California has long been ground zero for hybrid vehicles. Thanks to this year’s Los Angeles Auto Show, it looks to become the same for plug-in hybrid crossovers.
Automakers at the show debuted a host of electric vehicles and plug-ins. There’s the new Toyota RAV4, a BMW X3, a Lincoln Corsair and a Hyundai that points to a plug-in version of the Tucson compact crossover.
WHAT’S A PLUG-IN?
Such vehicles are a true hybrid between a fully-electric car and a gasoline auto. They have batteries that can hold enough electricity to run the vehicle on electrons alone for anywhere between 20 and 40 miles. When that runs out, a gas engine kicks on and extends the range for hundreds of miles. These crossovers can run on gas or electricity.
They are different than conventional hybrids like the Prius. The conventional hybrids get a boost from an electric motor and recharge through braking. They can’t run more than a few feet on just electricity and should be considered gasoline vehicles.
Plug-in hybrids, however, don’t have the same widespread acceptance. The idea of plugging in a car, whether it’s a hybrid or a pure electric, is still something that makes people uncomfortable.
Part of the challenge is the lack of charging stations. Depending on where you live, it can be tough to find them along your daily route. While a plug-in hybrid still has a gas engine, not being able to plug-in at the grocery store or local mall reduces the benefits by forcing the driver to operate mostly in the gasoline mode.
That’s left plug-ins playing catch up. Automakers seem ready, making them the stars of this year’s L.A. Auto Show rather than afterthoughts. What changed?
LOOK TO CALIFORNIA
It helps to understand the growing popularity of plug-in hybrids by looking to California, which is the biggest market for plug-in electric vehicles in the country. The state’s Zero-Emission Vehicle Program run by the California Air Resources Board strictly monitors how many plug-in electric vehicles an automaker sells each year.
“The ZEV mandate has annual increases in the percentage of PEVs that need to be sold and manufacturers that don’t hit those thresholds have to either buy credits from other companies that have exceeded their targets or pay fines,” said Sam Abuelsamid, Navigant Research principal analyst.
At the same time, California requires a certain number of plug-in electric vehicles to be sold. It’s reducing the number of cars that qualify for incentives through the Clean Vehicle Rebate Project. Luxury options are now off the approved list thanks to a pricing cap of $60,000.

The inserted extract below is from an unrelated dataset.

DFT results

formula; space group; method; theoretical minimum direct band gap (G0W0+SOC) [eV]; theoretical energy difference between the lowest direct and fundamental quasiparticle gaps (G₀W₀ including spin–orbit coupling) [eV]
BeB2C4; Cm; G0W0 from r2SCAN; 1.28; 0.77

Even some vehicles that fall under that cap don’t qualify under the recently revised program. A new rule requires plug-in hybrids to have a CARB-approved all-electric range of at least 35 miles instead of the existing 20 miles to be eligible for a $1,000 rebate. That eliminates the Subaru Crosstrek and Mitsubishi Outlander, which are the only two plug-in hybrid crossovers priced under the threshold. The mileage requirement puts the new Lincoln Corsair out of the money, but Toyota’s RAV4 qualifies.
OPPORTUNITY FOR NEW MODELS
That creates an opportunity for new models that meet the required electric range and have pricing below the threshold. But Abuelsamid said he isn’t convinced that tightening the rules for rebates will have much effect on what consumers purchase.
“As to whether the rebate changes will have any impact, I doubt it. I think it’s good to reduce the rebates for high-income buyers because frankly, if they want an E.V., they can probably afford it anyway,” he said.
As for those on a tighter budget, “The reality is that most drivers never buy a new car anyway. Used cars outsell new by about 3-to-1,” he said.
That isn’t slowing down the introduction of new plug-in hybrid and fully electric options.
Automakers are rolling out more than 100 new electric nameplates over the next several years as they try to create plug-ins “that consumers actually want to buy, hopefully without discounting the price too much,” Abuelsamid said.